I keep getting questions from Limited Partners (LPs) and Journalists all over the world as to why and what relevant operating experience is needed to become a successful early stage investor or Venture Capitalists (VCs).

The easy answer is: well, if you are building a house you better know something about architecture, design and construction.

But the reason for the return of those questions is probably because I covered this topic before (see: “Why VCs need relevant operating experience“) and left the door open to less operationally savvy investors in a new world of investing. After all in a new free-market of innovation (see: “How to fix VC once and for all”) the merit of the investor, whatever that merit is composed of, defines the reputation of an effective marketplace participant.

If only we had arrived at that glorious point already.

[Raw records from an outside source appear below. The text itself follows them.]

Relaxed structures: P-3m1 MgO2H2(0001) on P-3m1 SrMg2Sb2(0001)

7 cells of MgO2H2(0001) on 3 of SrMg2Sb2(0001), with [1-540] along [1-100]; the film is strained by −1.1% and −1.1% in the plane and +0.7% along its normal. The learned potential PET-MAD placed the film on the substrate, for up to three pairs of terminations. DFT then relaxed up to 6 Å on each side of the interface, with the rest of the substrate held and the rest of the film rigid, and the same atoms of each slab alone.

The interface (56 H, 46 Mg, 56 O, 18 Sb and 9 Sr atoms), relaxed in r2SCAN+rVV10:
185
Lattice="0 8.1642 0 -7.0704 -4.0821 0 0 0 53.76" pbc="T T F"
Mg -4.717 -2.717 6.616
Mg -2.361 1.365 6.616
Mg -0.004 5.447 6.616
Sb -2.359 -1.358 7.171
Sb -4.715 2.724 7.171
Sb -0.002 2.724 7.171
Sr -7.068 -4.08 9.277
Sr -4.711 0.002 9.277
Sr -2.354 4.084 9.277
Sb -4.714 -2.721 11.268
Sb -2.357 1.361 11.268
Sb 0 5.443 11.268
Mg -2.357 -1.361 12.165
Mg -4.714 2.721 12.165
Mg 0 2.721 12.165
Mg -4.714 -2.721 14.168
Mg -2.357 1.361 14.168
Mg 0 5.443 14.168
Sb -2.357 -1.361 15.065
Sb -4.714 2.721 15.065
Sb 0 2.721 15.065
Sr -4.714 0 17.079
Sr 0 0 17.079
Sr -2.357 4.082 17.079
Sb -4.714 -2.721 19.092
Sb -2.357 1.361 19.092
Sb 0 5.443 19.092
Mg -2.357 -1.361 19.989
Mg -4.714 2.721 19.989
Mg 0 2.721 19.989
Mg -4.714 -2.721 21.993
Mg -2.357 1.361 21.993
Mg 0 5.443 21.993
Sb -2.357 -1.361 22.889
Sb -4.714 2.721 22.889
Sb 0 2.721 22.889
Sr -7.053 -4.065 24.897
Sr -4.731 0.022 24.894
Sr -2.354 4.038 24.901
Sb -4.724 -2.72 26.894
Sb -7.039 1.329 26.913
Sb -2.389 1.392 27.016
Mg -2.335 6.782 27.401
Mg -7.047 -1.394 27.956
Mg -4.788 2.802 27.968
H -1.561 0.113 29.314
H -4.425 0.23 29.278
H -2.463 2.47 29.32
H -0.504 5.018 29.302
H -3.68 5.461 29.285
H -5.884 -2.553 29.437
H -6.459 3.016 29.48
O -5.599 3.127 29.929
O -6.541 -2.053 29.967
O -1.476 -0.273 30.203
O -4.511 0.287 30.236
O -3.559 5.532 30.248
O -2.526 2.633 30.278
O -0.512 4.938 30.274
Mg -5.885 1.427 31.219
Mg -1.858 6.128 31.22
Mg -6.929 -3.757 31.26
Mg -4.851 -1.428 31.257
Mg -2.856 0.881 31.286
Mg -0.866 3.241 31.281
Mg -3.849 3.802 31.256
O -5.244 4.951 32.243
O -3.179 -0.865 32.332
O -6.223 -0.32 32.295
O -1.149 1.489 32.317
O -4.242 2.067 32.285
O -0.144 6.731 32.267
O -2.2 4.396 32.351
H -4.293 2.092 33.244
H -5.294 4.901 33.202
H -0.185 6.73 33.227
H -3.138 -0.937 33.289
H -6.194 -0.271 33.254
H -1.076 1.524 33.275
H -2.209 4.385 33.311
H -6.516 -1.974 33.892
H -1.527 -0.234 33.889
H -4.479 0.287 33.891
H -2.542 2.61 33.889
H -5.606 3.189 33.891
H -0.528 4.964 33.888
H -3.568 5.519 33.889
O -6.568 -2.03 34.849
O -1.518 -0.281 34.849
O -4.548 0.303 34.849
O -2.528 2.635 34.849
O -5.558 3.218 34.849
O -0.508 4.968 34.849
O -3.538 5.551 34.849
Mg -6.904 -3.779 35.895
Mg -4.884 -1.447 35.895
Mg -2.864 0.886 35.895
Mg -5.894 1.469 35.895
Mg -0.844 3.218 35.895
Mg -3.874 3.802 35.895
Mg -1.854 6.134 35.895
O -3.201 -0.864 36.94
O -6.231 -0.281 36.94
O -1.181 1.468 36.94
O -4.211 2.052 36.94
O -2.191 4.384 36.94
O -5.221 4.967 36.94
O -0.17 6.717 36.94
H -3.201 -0.864 37.905
H -6.231 -0.281 37.905
H -1.181 1.468 37.905
H -4.211 2.052 37.905
H -2.191 4.384 37.905
H -5.221 4.967 37.905
H -0.17 6.717 37.905
H -6.567 -2.03 38.49
H -1.517 -0.281 38.49
H -4.547 0.302 38.49
H -2.527 2.635 38.49
H -5.557 3.218 38.49
H -0.507 4.967 38.49
H -3.537 5.551 38.49
O -6.568 -2.03 39.454
O -1.518 -0.281 39.454
O -4.548 0.303 39.454
O -2.528 2.635 39.454
O -5.558 3.218 39.454
O -0.508 4.968 39.454
O -3.538 5.551 39.454
Mg -6.904 -3.779 40.5
Mg -4.884 -1.447 40.5
Mg -2.864 0.886 40.5
Mg -5.894 1.469 40.5
Mg -0.844 3.218 40.5
Mg -3.874 3.802 40.5
Mg -1.854 6.134 40.5
O -3.201 -0.864 41.545
O -6.231 -0.281 41.545
O -1.181 1.468 41.545
O -4.211 2.052 41.545
O -2.191 4.384 41.545
O -5.221 4.967 41.545
O -0.17 6.717 41.545
H -3.201 -0.864 42.51
H -6.231 -0.281 42.51
H -1.181 1.468 42.51
H -4.211 2.052 42.51
H -2.191 4.384 42.51
H -5.221 4.967 42.51
H -0.17 6.717 42.51
H -6.571 -2.032 43.139
H -1.521 -0.282 43.139
H -4.551 0.301 43.139
H -2.531 2.633 43.139
H -5.561 3.217 43.139
H -0.511 4.966 43.139
H -3.541 5.549 43.139
O -6.565 -2.034 44.097
O -1.515 -0.285 44.097
O -4.545 0.299 44.097
O -2.525 2.631 44.097
O -5.555 3.214 44.097
O -0.505 4.964 44.097
O -3.535 5.547 44.097
Mg -6.903 -3.783 45.15
Mg -4.883 -1.45 45.15
Mg -2.863 0.882 45.15
Mg -5.893 1.466 45.15
Mg -0.843 3.215 45.15
Mg -3.873 3.798 45.15
Mg -1.853 6.131 45.15
O -3.2 -0.868 46.182
O -6.23 -0.285 46.182
O -1.179 1.465 46.182
O -4.209 2.048 46.182
O -2.189 4.38 46.182
O -5.22 4.964 46.182
O -0.169 6.713 46.182
H -3.193 -0.868 47.136
H -6.223 -0.285 47.136
H -1.173 1.464 47.136
H -4.203 2.047 47.136
H -2.183 4.38 47.136
H -5.213 4.963 47.136
H -0.163 6.713 47.136

The strained slab of P-3m1 MgO2H2(0001) alone (56 H, 28 Mg and 56 O atoms), relaxed in r2SCAN+rVV10:
140
Lattice="0 8.1642 0 -7.0704 -4.0821 0 0 0 32" pbc="T T F"
H -6.564 -2.034 7.057
H -1.514 -0.284 7.057
H -4.544 0.299 7.057
H -2.524 2.632 7.057
H -5.554 3.215 7.057
H -0.504 4.964 7.057
H -3.534 5.547 7.057
O -6.566 -2.031 8.012
O -1.516 -0.282 8.012
O -4.546 0.301 8.012
O -2.526 2.634 8.012
O -5.556 3.217 8.012
O -0.505 4.967 8.012
O -3.536 5.55 8.012
Mg -6.902 -3.781 9.052
Mg -4.882 -1.448 9.052
Mg -2.862 0.885 9.052
Mg -5.893 1.468 9.052
Mg -0.842 3.217 9.052
Mg -3.872 3.8 9.052
Mg -1.852 6.133 9.052
O -3.199 -0.865 10.102
O -6.229 -0.282 10.102
O -1.179 1.468 10.102
O -4.209 2.051 10.102
O -2.189 4.383 10.102
O -5.219 4.967 10.102
O -0.169 6.716 10.102
H -3.199 -0.865 11.062
H -6.229 -0.282 11.062
H -1.179 1.467 11.062
H -4.209 2.05 11.062
H -2.188 4.383 11.062
H -5.219 4.966 11.062
H -0.168 6.716 11.062
H -6.566 -2.033 11.69
H -1.516 -0.283 11.69
H -4.546 0.3 11.69
H -2.526 2.632 11.69
H -5.556 3.216 11.69
H -0.505 4.965 11.69
H -3.536 5.548 11.69
O -6.566 -2.033 12.65
O -1.516 -0.284 12.65
O -4.546 0.3 12.65
O -2.526 2.632 12.65
O -5.556 3.215 12.65
O -0.506 4.965 12.65
O -3.536 5.548 12.65
Mg -6.902 -3.783 13.696
Mg -4.882 -1.45 13.696
Mg -2.862 0.883 13.696
Mg -5.892 1.466 13.696
Mg -0.842 3.215 13.696
Mg -3.872 3.799 13.696
Mg -1.852 6.131 13.696
O -3.199 -0.867 14.742
O -6.229 -0.284 14.742
O -1.179 1.465 14.742
O -4.209 2.049 14.742
O -2.189 4.381 14.742
O -5.219 4.964 14.742
O -0.169 6.714 14.742
H -3.199 -0.867 15.706
H -6.229 -0.284 15.706
H -1.179 1.465 15.706
H -4.209 2.049 15.706
H -2.189 4.381 15.706
H -5.219 4.964 15.706
H -0.169 6.714 15.706
H -6.565 -2.033 16.291
H -1.515 -0.284 16.291
H -4.545 0.299 16.291
H -2.525 2.632 16.291
H -5.555 3.215 16.291
H -0.505 4.964 16.291
H -3.535 5.548 16.291
O -6.566 -2.033 17.256
O -1.516 -0.284 17.256
O -4.546 0.3 17.256
O -2.526 2.632 17.256
O -5.556 3.215 17.256
O -0.506 4.965 17.256
O -3.536 5.548 17.256
Mg -6.902 -3.783 18.302
Mg -4.882 -1.45 18.302
Mg -2.862 0.883 18.302
Mg -5.892 1.466 18.302
Mg -0.842 3.215 18.302
Mg -3.872 3.799 18.302
Mg -1.852 6.131 18.302
O -3.199 -0.867 19.347
O -6.229 -0.284 19.347
O -1.179 1.465 19.347
O -4.209 2.049 19.347
O -2.189 4.381 19.347
O -5.219 4.964 19.347
O -0.169 6.714 19.347
H -3.199 -0.867 20.311
H -6.229 -0.284 20.311
H -1.179 1.465 20.311
H -4.209 2.049 20.311
H -2.189 4.381 20.311
H -5.219 4.964 20.311
H -0.169 6.714 20.311
H -6.569 -2.035 20.94
H -1.519 -0.286 20.94
H -4.549 0.298 20.94
H -2.529 2.63 20.94
H -5.559 3.213 20.94
H -0.509 4.963 20.94
H -3.539 5.546 20.94
O -6.563 -2.037 21.899
O -1.513 -0.288 21.899
O -4.543 0.295 21.899
O -2.523 2.628 21.899
O -5.553 3.211 21.899
O -0.503 4.961 21.899
O -3.533 5.544 21.899
Mg -6.901 -3.786 22.952
Mg -4.881 -1.453 22.952
Mg -2.861 0.879 22.952
Mg -5.891 1.462 22.952
Mg -0.841 3.212 22.952
Mg -3.871 3.795 22.952
Mg -1.851 6.128 22.952
O -3.198 -0.871 23.983
O -6.228 -0.288 23.983
O -1.177 1.462 23.983
O -4.208 2.045 23.983
O -2.188 4.377 23.983
O -5.218 4.96 23.983
O -0.167 6.71 23.983
H -3.191 -0.871 24.938
H -6.221 -0.288 24.938
H -1.171 1.461 24.938
H -4.201 2.044 24.938
H -2.181 4.377 24.938
H -5.212 4.96 24.938
H -0.161 6.71 24.938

Since we do not have a free-market of innovation today and Limited Partners are asking me for new fund selection criteria now, I give them the following reason as to why technology Venture Capital’s General Partners need relevant operational experience:


1) Venture investing requires different skills than Private Equity

Investing in early stage companies requires a solid understanding of how to turn a vision into a thriving business. As Geoffrey Moore pointed out in his book Crossing the Chasm, successful innovation requires from entrepreneurs an understanding of how to cross the chasm and I demand from VC an understanding of when and how to help entrepreneurs make them do so.

VC should make the appropriate assessments alongside the entrepreneur and support the transitions with appropriate funding levels in which selling to early adopters and visionaries turns into selling to a much larger demographic on the other side.

That means Venture Capitalists who claim value-add in their Private Placement Memorandum (PPM: the business-plan from VC to LP), better demonstrate that they know how to cross that chasm and better yet, can prove to Limited Partners that they themselves have done so successfully. Not at a time when turkeys could fly, but when the wind was blowing in the wrong direction.

VCs with only impressive corporate backgrounds very often fail to be aware and understand what it takes to cross the chasm. It is easier to have earned stripes on the right side of the chasm, than it is to have earned them from the left-to-right.

Private Equity investors spend their time on the right, successful Venture investing requires an understanding and experience from the left-to-right of the chasm.


2) Ecosystem performance defines company success

In a perfect world a startup would build a perfect product with support from the perfect investor that relies on the enthusiasm from satisfied users and their word-to-mouth to become successful.

The reality is that tip-toe funding combined with downside investment strategies the success of a company is dependent on many more attributes than merely product development, especially in subprime VC.

Limited funding forces companies to push out product early (many times too early) and relies on “decibel” marketing, business development, and customer support to compensate for product deficiencies in-market.

A great CEO is the ultimate orchestrator of the unique ecosystem of his company, one that requires continuous tuning to run like a well-oiled money-making machine. A Venture investor who drills deep into the performance of a company and make judgements on ecosystem parameters, should have knowledge of and experience in each of those ecosystem parameters and better, have been a CEO at an early stage companies having made such an ecosystem work against-all-odds.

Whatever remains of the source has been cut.